New Dumbledore is by far my biggest dislike of all the later movies, without exception (I mostly like them otherwise, barring a few plot deviations). He really spoils them for me.
15. Lsana
Your comments about the dragon scene reminded me of why I don't care for these movies. My problem with all of these movies is that it seems so much effort is spent on things that don't matter with so little effort put into the things that do.

The iconic scenes of the books are not the flashy scenes, but the small ones. The character moments, not the flashy spells.

The dragon scene in this movie is a good example of them putting a lot of effort into things that don't matter, though I think an even better one is Harry's first ride on Buckbeak in the third movie. In the book, it's a paragraph, nothing anyone even remembers about the book. In the movie, I swear we spend ten minutes on it. We show everyone how cool our special effects are, how well we have animated the hippogriff, and some nice stock footage of flying around the castle that I'm pretty sure were in all the movies before this.

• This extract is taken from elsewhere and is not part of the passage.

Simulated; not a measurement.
{"formula": "MnWO3", "space_group": "R-3", "property": "electric field gradients and quadrupole couplings", "method": {"name": "r²SCAN+U (U = 1.7 eV on Mn and 3 eV on W)", "program": "dft", "known_error": "In our tests on 74 crystals, none a known magnet or with a U, 83 quadrupole couplings lay typically 10% from the measured ones, but small ones can be far off, and in four salts with nearly degenerate d orbitals Fe's Mössbauer splittings were mostly 1.6 to 3 times too large."}, "notes": ["The gradients are for atoms at rest. Vzz is the tensor's principal value of largest size. A coupling is the size of eQVzz/h, for the isotope's tabulated quadrupole moment Q (Stone, IAEA, INDC(NDS)-0833, 2021).", "Spin–orbit coupling is left out, which can move the gradients at and beside W. In our tests it moved some heavy elements' by next to nothing, and Bi's in Bi₂Se₃ by over half.", "We haven't compared a gradient at W with measurement, so the known error doesn't cover it.", "The gradients are those of the magnetic state, whose order, uneven filling of the orbitals or slight distortion can give a site a gradient or an asymmetry that the structure's symmetry forbids. Where it makes a site's atoms differ, the largest is given. An NQR line leaves out the hyperfine field of that order, which would split it.", "The remaining notes are on the crystal's structure and ground state.", "The gap in r²SCAN+U may be too narrow, but a U on Mo or W can also open a gap in a crystal that is really a metal.", "The magnetic orders were compared without spin–orbit coupling, which is strong on W, and can change which is lowest.", "r²SCAN+U can choose the wrong magnetic order, or give one to a crystal that really has none."], "caution": "The crystal's structure or ground state is in some doubt; see the notes after the results.", "values": {"sites": {"Mn": {"Vzz_1e21_V_per_m2": 2.74, "asymmetry": 0.0, "Vzz_axis": "along c", "isotope": "55Mn", "quadrupole_coupling_size_MHz": 21.8, "highest_NQR_line_MHz": 6.55}, "W": {"Vzz_1e21_V_per_m2": 34.9, "asymmetry": 0.0}, "O": {"Vzz_1e21_V_per_m2": -3.73, "asymmetry": 0.13, "isotope": "17O", "quadrupole_coupling_size_MHz": 2.31, "highest_NQR_line_MHz": 0.691}}}, "structure": {"cell": {"a": 5.274, "c": 14.649}, "sites": [["Mn", "6c", 0, 0, 0.1366], ["W", "6c", 0, 0, 0.3445], ["O", "18f", 0.015, 0.3105, 0.2543]], "relaxed_in": "r²SCAN+U (U = 1.7 eV on Mn and 3 eV on W)", "starting_structure": "a calculated one from the Open Quantum Materials Database"}, "ground_state": {"method": "r²SCAN+U", "program": "dft", "energy_above_hull_meV_per_atom": 140, "magnetic_order": "ferrimagnetic"}, "notes_on_the_results": {"notes": ["By Löwdin's projections, Mn's d orbitals hold 5.25 electrons, and dxy + dx²−y² − (dxz + dyz)/2 − dz² is +0.01, with z along the axis of Vzz. These counts move charge from anions to cations, so they compare only between sites with like neighbours, and to about 0.03 electron. A positive imbalance makes Vzz more positive, but uneven p orbitals, which aren't counted, often outweigh it.", "The remaining notes are on the crystal's structure and ground state.", "The lowest calculated mixture of competing phases rests on the fitted energy of W, with which that metal's compounds are usually off by 0.1 eV for each of its atoms, and seldom by over 0.3. Alloys and other metal-rich compounds of W are left out in r²SCAN+U, and one of them might lower the mixture.", "The electrons with a U may settle in several states, and this is the lowest that a search found in this cell.", "A U works against bonds between atoms of Mo or W, and favours moments in their place: in our tests with r²SCAN, it removed the pairs of MoO₂'s measured structure, and took the real La₂Mo₂O₇ from 9 to 67 meV per atom above the hull. Here such atoms have moments and lie near enough to bond, so those moments, the structure and any gap may be false, and the crystal may seem more stable than it is."]}, "run_times": {"this_property": ["r²SCAN+U single point with electric field gradients (10 atoms, 7×7×7 k-mesh, spin-polarised): 37 s on 4 vCPUs (AMD EPYC).", "r²SCAN+U single point (10 atoms, 7×7×7 k-mesh, spin-polarised): 38 s on 4 vCPUs (AMD EPYC).", "Together these used 5.0 vCPU-minutes."]}}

Contrast that with the scarcity of time spent with the Weasley twins or the Marauders. I would cheerfully sacrifice every Quiddich match, broomstick ride, flying car, Hippogriff, and dragon for one good Fred and George prank.
16. HP
I love Harry Potter, but the Goblet of Fire was terrible. I don't understand the praise for this movie! You people are IDIOTS!!!!! There's no magic in this, only nasty romance. Harry Potter is about magic not making out. The music is horrible. The characters are boring & way too mature for a younger audience; it's revolting! Besides that, Hermione went from a tough kick-ass chick to a boring useless dumb girly geek! She did not once use her wand in this movie. WHF!? I effing hated this dumb movie with all my heart! This movie completely ruined everything & had the worst director! All the Harry Potter movies should have been directed by fun & creative Chris Columbus & featured the wondrous whimsical magical music of composer John Williams! I really hated this movie for it's lack of magic & the bitchiness & uselesness of the characters! It was a total disaster. I would redo it completely!
17. Cedran
I'm so glad I found this post! I was reading Goblet of Fire and watching at the same time: reading first then watching until I got as far as I'd read, then reading again. I stopped at the scene with the pensieve in the movie before reading that part in the book. When I went back to watch the scene after having read it, the impression of Dumbledore was jarring! His cool, calm, compassionate intellect in the book was in stark contrast to the frantic, desperate almost menacing Dumbledore in the movie. As just an example, in the book, Dimbledore cooly sits down next to Harry in the memory before calmly suggesting they head back out. In the movie it appears as if he has thrown Harry out, standing above him as Harry lays on the floor uttering dark words akin to "curiosity killed the cat." In the book he says the same lines but clearly with a loving concern rather than anger.

It is these choices in tone that most affect a movie. I don't care if the mechanics of how a story gets advanced in a movie is different from a book so long as the characters on screen are the same as the ones I've come to know and love in the book. This is why Dumbledore and Hermoine's portrayal are so disappointing. Hermoine's reaction to the boys at the dance is in keeping with a teenage girl but it's not our Herm-own-ninny. That is why this movie falls flat and why it is my least favorite of the adaptions.
18. Shadow
Completely agree with you @HP - the first two movies were by far the best and true to the magic of Harry Potter though I also enjoyed Prisoner of Azkaban and Order of the Phoenix but the Goblet of Fire was bland, mediocre rubbish and David Heyman really dropped the ball as producer as well - also think Michael Gambon was a poor replacement for the great Richard Harris who was brilliant as Dumbledore.